Understanding Transformers and Attention Mechanisms: An Introduction for Applied Mathematicians
Michel Fabrice Serret (Center for Scientific Computing, Theory, Data, Paul Scherrer Institute, Switzerland)

TL;DR
This paper introduces the attention mechanism in Transformer models, explaining how it encodes semantic information, describes variants like Multi-Headed Attention, and discusses methods to optimize computational efficiency, targeting applied mathematicians.
Contribution
It provides an accessible introduction to Transformer attention mechanisms, including variants and efficiency techniques, tailored for the applied mathematics community.
Findings
Explains how text is encoded as vectors for attention processing.
Describes Multi-Headed Attention and Transformer architecture variants.

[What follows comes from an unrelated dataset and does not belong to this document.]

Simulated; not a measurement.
{"formula": "BaZr0.905Sn0.095O3", "space_group": "Pm-3m", "property": "random alloy", "of": {"alloy": "BaZr1-xSnxO3", "x": 0.095}, "method": {"name": "r²SCAN on a special quasirandom cell of 105 atoms, at 0 K and without the entropy of mixing; the gap is HSE06's without spin–orbit coupling, self-consistent on one k-point, plus what a dense mesh adds in the end members, and with degenerate band edges averaged", "program": "The DFT code, and icet 4.0 for the arrangement", "known_error": "In our tests on seven alloys with a gap and no moments, whose interaction parameters were between 0 and 0.25 eV, those lay 0.03 eV from measured or fitted values on average, usually above."}, "notes": ["In our tests two codes' mixing energies differed by up to 1.3 meV per atom, which here would be 0.08 eV in the interaction parameter.", "The cell holds only 2 Sn atoms, so it is a rough stand-in for a random alloy.", "The distances are means over each shared site's 6 nearest atoms.", "Our list of phases has no other structure of this formula, so none was compared."], "values": {"band_gap_eV": null, "end_members_gaps_in_this_structure_eV": {"BaZrO3": 4.69, "BaSnO3": 2.51}, "mixing_energy_meV_per_atom": -4.9, "interaction_parameter_eV_per_shared_site": -0.285, "formation_energy_eV_per_atom": -3.493, "density_g_per_cm3": 6.27, "volume_Å3_per_atom": 14.79, "volume_above_vegards_law_percent": 0.0, "mean_nearest_neighbour_distances_Å": {"Zr–O": 2.1, "Sn–O": 2.08}}, "structure": {"cell": {"a": 4.198}, "sites": [["Ba", "1a", 0, 0, 0], [{"Zr": 0.905, "Sn": 0.095}, "1b", 0.5, 0.5, 0.5], ["O", "3c", 0, 0.5, 0.5]], "relaxed_in": "r²SCAN", "starting_structure": "one between the relaxed BaZrO3 and BaSnO3, both begun in the structure of BaZrO3, which is a measured one from the Crystallography Open Database"}, "ground_state": {"method": "r²SCAN", "program": "dft", "energy_above_hull_meV_per_atom": 0}, "notes_on_the_results": {"notes": ["Its gap in HSE06 has no value. Taken as they stand, this cell's levels give 4.84 eV, but that is 0.4 eV above the line between the end members' gaps, and so small a cell probably lacks the clusters that would narrow it.", "Among measured and predicted phases the hull is of BaZrO3 (Pm-3m) and Ba2ZrSnO6 (Fm-3m), and lies 5 meV per atom below the end members in this structure, from which the mixing energy is taken.", "The structure is the supercell's average, in BaZrO3's symmetry, and the atoms lie up to 0.02 Å from its sites. A learned potential took the relaxation's first steps, and DFT finished it.", "The formation energy is relative to bcc Ba, ω-Zr (lower in r²SCAN than its usual form), grey Sn and O₂ molecules."]}, "run_times": {"this_property": ["r²SCAN single point, 6 runs (5 atoms): from 3 s (500 k-points) to 8 s (168 k-points) on 4 vCPUs (AMD EPYC), summing to 33 s.", "r²SCAN relaxation, 2 runs (5 atoms, 128 k-points, 4 steps): 3 to 6 s each on 4 vCPUs (AMD EPYC).", "r²SCAN relaxation (105 atoms, 2×2×2 k-mesh, 4 steps): 64 s on 16 vCPUs (AMD EPYC).", "r²SCAN single point with band energies, 6 runs (5 atoms): from 2 s (128 k-points, bands at 4 k-points) to 9 s (128 k-points, bands at 49 k-points) on 4 vCPUs, summing to 30 s.", "r²SCAN single point with band energies (105 atoms, 1 k-point, bands at 2 k-points): 20 s on 16 vCPUs (AMD EPYC).", "The learned potential PET-MAD, first guess at the structure, which DFT may not use (5 atoms): 15 s on 4 vCPUs (AMD EPYC).", "The learned potential PET-MAD, relaxations of the shaken end members, with the choice of their supercell (105 atoms): 60 s on 4 vCPUs (Intel Xeon).", "HSE06 single point with band energies, 4 runs (5 atoms, bands at 2 k-points): from 7 s (5×5×5 k-mesh) to 12 s (21 k-points) on 16 vCPUs (AMD EPYC), summing to 37 s.", "icet and the learned potential PET-MAD, search for a special quasirandom structure, and its relaxation to start DFT from (105 atoms): 25 s on 4 vCPUs (Intel Xeon).", "r²SCAN+SOC single point with band energies, 2 runs (5 atoms, 21 k-points, bands at 2 k-points): 6 to 8 s each on 4 vCPUs (AMD EPYC).", "r²SCAN+SOC single point with band energies (105 atoms, 1 k-point, bands at 2 k-points): 2.5 min on 16 vCPUs (AMD EPYC).", "HSE06 single point with unfolded bands (105 atoms, 1 k-point, bands at 2 k-points): 17 min on 16 vCPUs (AMD EPYC).", "Together these used 6.0 vCPU-hours.", "Its runs, timed or not, include those on its pure end members."]}}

Discusses methods like KV caching and Latent Attention to reduce costs.
Abstract
This document provides a brief introduction to the attention mechanism used in modern language models based on the Transformer architecture. We first illustrate how text is encoded as vectors and how the attention mechanism processes these vectors to encode semantic information. We then describe Multi-Headed Attention, examine how the Transformer architecture is built and look at some of its variants. Finally, we provide a glimpse at modern methods to reduce the computational and memory cost of attention, namely KV caching, Grouped Query attention and Latent Attention. This material is aimed at the applied mathematics community and was written as introductory presentation in the context of the IPAM Research Collaboration Workshop entitled "Randomized Numerical Linear Algebra" (RNLA), for the project: "Randomization in Transformer models".